25 bucks for an amazing imac!? :eek: Damn lucky you are! Do not sell this thing.
 
25 bucks for an amazing imac!? :eek: Damn lucky you are! Do not sell this thing.
I am not feeling too lucky after spending an additional $100USD for a screen then not being able to have it perform the tasks I wanted it to :mad:
Maybe I am just spoiled with the performance of my 2011 MBP and my gaming PC, the iMac just seems so slow to me. I am considering throwing in my sata2 WD Black 500Gb drive. But its the iSight edition and the hard drive mounting screws are completely buried. So I hesitate to do all that work when I am not really sure the WD HDD will make much really world difference.
 
I'm with you there, I dont think you're going to notice much difference either. The processor is really the bottleneck. I went to a striped RAID layout on my old 2.0 Powermac expecting improvements but noticed nothing, even using brand new HDs coming from the OEM 2005 160gig drive. The CPU simply maxes out with simple tasks, and thats probably your issue as well.

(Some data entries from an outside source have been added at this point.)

Within ML-r2SCAN shifted to the HSE06 gap, CaTiO3 (space group R-3c) is found to have a photovoltaic efficiency limit of a 0.5 μm film from direct optical transitions of 0 %.

Rb2TeS2 (space group Cmc2_1) was studied in ML-r2SCAN+rVV10 shifted to the HSE06 gap, where its photovoltaic efficiency limit of a 0.5 μm film from direct optical transitions equals 21 %.

Sc4Te3Se3 (space group Cm) was studied in ML-r2SCAN+rVV10 shifted to the HSE06 gap, where its photovoltaic efficiency limit of a 0.5 μm film from direct optical transitions equals 14 %.

Cs2Te3 (space group Pnma) was studied in ML-r2SCAN+rVV10 shifted to the HSE06 gap, where its photovoltaic efficiency limit of a 0.5 μm film from direct optical transitions equals 26 %.

Within ML-r2SCAN+rVV10 shifted to the HSE06 gap, Na2BaPaS4 (space group P2/m) is found to have a photovoltaic efficiency limit of a 0.5 μm film from direct optical transitions of 13 %.

Within ML-r2SCAN+rVV10 shifted to the HSE06 gap, AgIn(CO3)2 (space group R-3) is found to have a photovoltaic efficiency limit of a 0.5 μm film from direct optical transitions of 0 %.

NaUGeO5 (space group C2/c) was studied in ML-r2SCAN+U shifted to the HSE06 gap, where its photovoltaic efficiency limit of a 0.5 μm film from direct optical transitions equals 0 %.

Within ML-r2SCAN shifted to the HSE06 gap, HgCdZn2S4 (space group I-42m) is found to have a photovoltaic efficiency limit of a 0.5 μm film from direct optical transitions of 20 %.

Within ML-r2SCAN+U+rVV10 shifted to the HSE06 gap, Fe2NF3 (space group P2_1/c) is found to have a photovoltaic efficiency limit of a 0.5 μm film from direct optical transitions of 4 %.

LaTiVO6 (space group Pna21) was studied in ML-r2SCAN shifted to the HSE06 gap, where its photovoltaic efficiency limit of a 0.5 μm film from direct optical transitions equals 0 %.

Ca3Zn2Fe(TeO3)6 (space group P-1) was studied in ML-r2SCAN+U shifted to the HSE06 gap, where its photovoltaic efficiency limit of a 0.5 μm film from direct optical transitions equals 1 %.

Within ML-r2SCAN+rVV10 shifted to the HSE06 gap, PaNbCrRuBr10 (space group C2/c) is found to have a photovoltaic efficiency limit of a 0.5 μm film from direct optical transitions of 25 %.

Within ML-r2SCAN+U shifted to the HSE06 gap, NaInFe(PO4)F (space group Pnma) is found to have a photovoltaic efficiency limit of a 0.5 μm film from direct optical transitions of 1 %.

Ca2Ni2H6WO10 (space group P21/c) was studied in ML-r2SCAN+U shifted to the HSE06 gap, where its photovoltaic efficiency limit of a 0.5 μm film from direct optical transitions equals 0 %.

RbGaUBr6 (space group P-31c) was studied in ML-r2SCAN+U+rVV10 shifted to the HSE06 gap, where its photovoltaic efficiency limit of a 0.5 μm film from direct optical transitions equals 5 %.

Sr3As2F (space group C2/c) was studied in ML-r2SCAN+rVV10 shifted to the HSE06 gap, where its photovoltaic efficiency limit of a 0.5 μm film from direct optical transitions equals 22 %.

CuGa2Se3I (space group Cm) was studied in ML-r2SCAN+rVV10 shifted to the HSE06 gap, where its photovoltaic efficiency limit of a 0.5 μm film from direct optical transitions equals 25 %.

CaMgIn2O4F2 (space group P-4m2) was studied in ML-r2SCAN shifted to the HSE06 gap+SOC, where its photovoltaic efficiency limit of a 0.5 μm film from direct optical transitions equals 1 %.

TiGa4Si3O13 (space group C2221) was studied in ML-r2SCAN+U+rVV10 shifted to the HSE06 gap, where its photovoltaic efficiency limit of a 0.5 μm film from direct optical transitions equals 6 %.

Within ML-r2SCAN shifted to the HSE06 gap, K2Rb2Pu6ThGeO24 (space group P-1) is found to have a photovoltaic efficiency limit of a 0.5 μm film from direct optical transitions of 15 %.

Within ML-r2SCAN+rVV10 shifted to the HSE06 gap, Si7H4N3OTl (space group P-1) is found to have a photovoltaic efficiency limit of a 0.5 μm film from direct optical transitions of 7 %.

Within ML-r2SCAN shifted to the HSE06 gap, Rb2LiSbF6 (space group Fm-3m) is found to have a photovoltaic efficiency limit of a 0.5 μm film from direct optical transitions of 0 %.

Within ML-r2SCAN+rVV10 shifted to the HSE06 gap, KSb6Se4Cl21 (space group P-1) is found to have a photovoltaic efficiency limit of a 0.5 μm film from direct optical transitions of 8 %.

Within ML-r2SCAN+U shifted to the HSE06 gap, Mn2Nb3TaO12 (space group Pc) is found to have a photovoltaic efficiency limit of a 0.5 μm film from direct optical transitions of 2 %.

NaLi5F6 (space group C2/m) was studied in ML-r2SCAN shifted to the HSE06 gap, where its photovoltaic efficiency limit of a 0.5 μm film from direct optical transitions equals 0 %.

Within ML-r2SCAN shifted to the HSE06 gap, Li4WO5 (space group C2/c) is found to have a photovoltaic efficiency limit of a 0.5 μm film from direct optical transitions of 0 %.

AgCa2Fe2F11 (space group I4/mmm) was studied in ML-r2SCAN shifted to the HSE06 gap, where its photovoltaic efficiency limit of a 0.5 μm film from direct optical transitions equals 1 %.

C5H6F2HgBr2N2 (space group Pm) was studied in ML-r2SCAN+rVV10 shifted to the HSE06 gap, where its photovoltaic efficiency limit of a 0.5 μm film from direct optical transitions equals 0 %.

YVO4 (space group Pnc2) was studied in ML-r2SCAN shifted to the HSE06 gap, where its photovoltaic efficiency limit of a 0.5 μm film from direct optical transitions equals 0 %.

Within ML-r2SCAN+rVV10 shifted to the HSE06 gap, Ca11SiSb9 (space group Iba2) is found to have a photovoltaic efficiency limit of a 0.5 μm film from direct optical transitions of 21 %.

Na2Ba6Cr2Ru2O17 (space group P6_3/mmc) was studied in ML-r2SCAN shifted to the HSE06 gap, where its photovoltaic efficiency limit of a 0.5 μm film from direct optical transitions equals 14 %.

Within ML-r2SCAN shifted to the HSE06 gap, Al2In3As5 (space group Imm2) is found to have a photovoltaic efficiency limit of a 0.5 μm film from direct optical transitions of 30 %.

# Values estimated by a neural network for known or invented materials (not calculations)

Within ML-r2SCAN+rVV10 with HSE06 band edges, C_P in SrCaP2 [P-62m, No. 189] (remark: further charges may be stable) is found to have a charge-state transition level (-/0) referenced to the VBM of 0.98 eV.
Within ML-HSE06, Mg_Si in Zn2GeSiP4 [I-4, No. 82] (remark: further charges may be stable) is found to have a charge-state transition level (-/0) referenced to the VBM of 0.12 eV.
Within ML-DD-RSH-CAM, V_S in K2LaAcS4 [P2/m, No. 10] (remark: further charges may be stable) is found to have a charge-state transition level (-/0) referenced to the VBM of 4.18 eV.
Within ML-DD-RSH-CAM, C_As in skutterudite IrAs3 (remark: further charges may be stable) is found to have a charge-state transition level (-/0) referenced to the VBM of 0.00 eV.
Within ML-r2SCAN+rVV10 with HSE06 band edges, Ca_Ga in Ga4Sb3As [I-42m, No. 121] (remark: further charges may be stable) is found to have a charge-state transition level (-/0) referenced to the VBM of 0.01 eV.
Within ML-HSE06, S_Zn in ZnBeS2 [P3m1, No. 156] (remark: further charges may be stable) is found to have a charge-state transition level (-/0) referenced to the VBM of 1.94 eV.
Hf_Mo in triclinic Ag2Mo2O7 was studied in ML-HSE06 (remark: further charges may be stable), where its charge-state transition level (-/0) referenced to the VBM equals 0.64 eV.
Within ML-r2SCAN+rVV10 with HSE06 band edges, Ta_Mo in MoS2 [R3m, No. 160] (remark: further charges may be stable) is found to have a charge-state transition level (-/0) referenced to the VBM of 0.07 eV.
Be_Si in SiC [P63mc, No. 186] was studied in ML-HSE06 (remark: further charges may be stable), where its charge-state transition level (-/0) referenced to the VBM equals 0.43 eV.
Within ML-HSE06, H on Ge's site in GeS [Pnma] (remark: further charges may be stable) is found to have a charge-state transition level (-/0) referenced to the VBM of 0.56 eV.
Mg_Y in YVO4 [I41/a, No. 88] was studied in ML-DD-RSH-CAM (remark: further charges may be stable), where its charge-state transition level (-/0) referenced to the VBM equals 1.51 eV.
F on O's site in Ca2PtSnO6 [P21/c] was studied in ML-DD-RSH-CAM (remark: further charges may be stable), where its charge-state transition level (-/0) referenced to the VBM equals 3.42 eV.
N_Te in Ga2GeTe [I-42d, No. 122] was studied in ML-HSE06 (remark: further charges may be stable), where its charge-state transition level (-/0) referenced to the VBM equals 0.00 eV.
Hg on In's site in InP [F-43m] was studied in ML-HSE06 (remark: further charges may be stable), where its charge-state transition level (-/0) referenced to the VBM equals 0.10 eV.
V_P in Ga2AsP [P-4m2, No. 115] was studied in ML-r2SCAN with HSE06 band edges (remark: further charges may be stable), where its charge-state transition level (-/0) referenced to the VBM equals 0.92 eV.
Within ML-r2SCAN with HSE06 band edges, interstitial N in NH4CsI2 [I41/amd] (remark: further charges may be stable) is found to have a charge-state transition level (-/0) referenced to the VBM of 2.09 eV.
V_Cu in Cu2ZnSiSe4 [Pmn21, No. 31] was studied in ML-DD-RSH-CAM (remark: further charges may be stable), where its charge-state transition level (-/0) referenced to the VBM equals 0.06 eV.
Within ML-r2SCAN with HSE06 band edges, Mg_Al in Ga3AlN4 [Cm, No. 8] (remark: further charges may be stable) is found to have a charge-state transition level (-/0) referenced to the VBM of 0.50 eV.
Within ML-r2SCAN with HSE06 band edges, Cs_Mg in Cs4Ca3MgS6O24 [Pbcn, No. 60] (remark: further charges may be stable) is found to have a charge-state transition level (-/0) referenced to the VBM of 1.93 eV.
Be on Al's site in Cu2InAlTe4 [I-4] was studied in ML-r2SCAN+rVV10 with HSE06 band edges (remark: further charges may be stable), where its charge-state transition level (-/0) referenced to the VBM equals 0.03 eV.
Cu_Mg in Mg2As2O7·2H2O [P-1, No. 2] was studied in ML-HSE06 (remark: further charges may be stable), where its charge-state transition level (-/0) referenced to the VBM equals 4.28 eV.
Er on Sr's site in Sr(NO3)2 [Pa-3] was studied in ML-r2SCAN with HSE06 band edges (remark: further charges may be stable; 4f levels left out), where its charge-state transition level (-/0) referenced to the VBM equals 5.14 eV.
La on Y's site in CsYMo2O8 [Pccm] was studied in ML-r2SCAN with HSE06 band edges (remark: further charges may be stable), where its charge-state transition level (-/0) referenced to the VBM equals 5.19 eV.
Se_Br in Th2BrN2Cl [Pbcm, No. 57] was studied in ML-HSE06 (remark: further charges may be stable), where its charge-state transition level (-/0) referenced to the VBM equals 0.79 eV.
Within ML-r2SCAN with HSE06 band edges, interstitial As in Ga5As3S3 [Pmm2] (remark: further charges may be stable) is found to have a charge-state transition level (-/0) referenced to the VBM of 1.06 eV.
Cu vacancy in Cu2SbAlTe4 [I-42m] was studied in ML-r2SCAN+rVV10 with HSE06 band edges (remark: further charges may be stable), where its charge-state transition level (-/0) referenced to the VBM equals 0.01 eV.
Cu_Mg in MgCu2Te2 [P-3m1, No. 164] was studied in ML-DD-RSH-CAM (remark: further charges may be stable), where its charge-state transition level (-/0) referenced to the VBM equals 0.00 eV.
N_O in ZnO [P63mc, No. 186] was studied in ML-HSE06 (remark: further charges may be stable), where its charge-state transition level (-/0) referenced to the VBM equals 1.41 eV.
Fe_Rh in Al3RhO6 [P21/c, No. 14] was studied in ML-r2SCAN with HSE06 band edges (remark: further charges may be stable), where its charge-state transition level (-/0) referenced to the VBM equals 2.95 eV.
N_Se in CdGaSbSe [R3m, No. 160] was studied in ML-HSE06 (remark: further charges may be stable), where its charge-state transition level (-/0) referenced to the VBM equals 0.01 eV.
N_Li in Li6SeS3 [R-3, No. 148] was studied in ML-r2SCAN+rVV10 with HSE06 band edges (remark: further charges may be stable), where its charge-state transition level (-/0) referenced to the VBM equals 2.24 eV.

Cliffs: Your slowdown is not a result of a maxed out hard drive, slowdowns caused elsewhere
 
I can't imagine having that machine without maxing the ram to 2.5gbs.

Bigger faster hard drive, too. I always wanted that G5 but hated that you couldn't VESA mount that model like the previous G5 iMacs.
 
Truth be told all the PPC computers are still workhorses unless it comes to Flash, Java etc. If you were just to run ProTools, Adobe Suite CS3, iMovie etc the machine would behave on par with current Apple offerings, similar performance output. If however you wish to play games (through web plugins) that en masse are optimized to work with Intel (and have always been) then the PPC clash with reality. It’s like trying to get Windows 3.1 to work on the original Mac. :(
 
Truth be told all the PPC computers are still workhorses unless it comes to Flash, Java etc. If you were just to run ProTools, Adobe Suite CS3, iMovie etc the machine would behave on par with current Apple offerings, similar performance output. If however you wish to play games (through web plugins) that en masse are optimized to work with Intel (and have always been) then the PPC clash with reality. It’s like trying to get Windows 3.1 to work on the original Mac. :(

This.

Old macs really are workhorses until you throw Flash and Java at them. However, when using native apps, they'll treat you right.
 
The processor is really the bottleneck. I went to a striped RAID layout on my old 2.0 Powermac expecting improvements but noticed nothing, even using brand new HDs coming from the OEM 2005 160gig drive. The CPU simply maxes out with simple tasks, and thats probably your issue as well.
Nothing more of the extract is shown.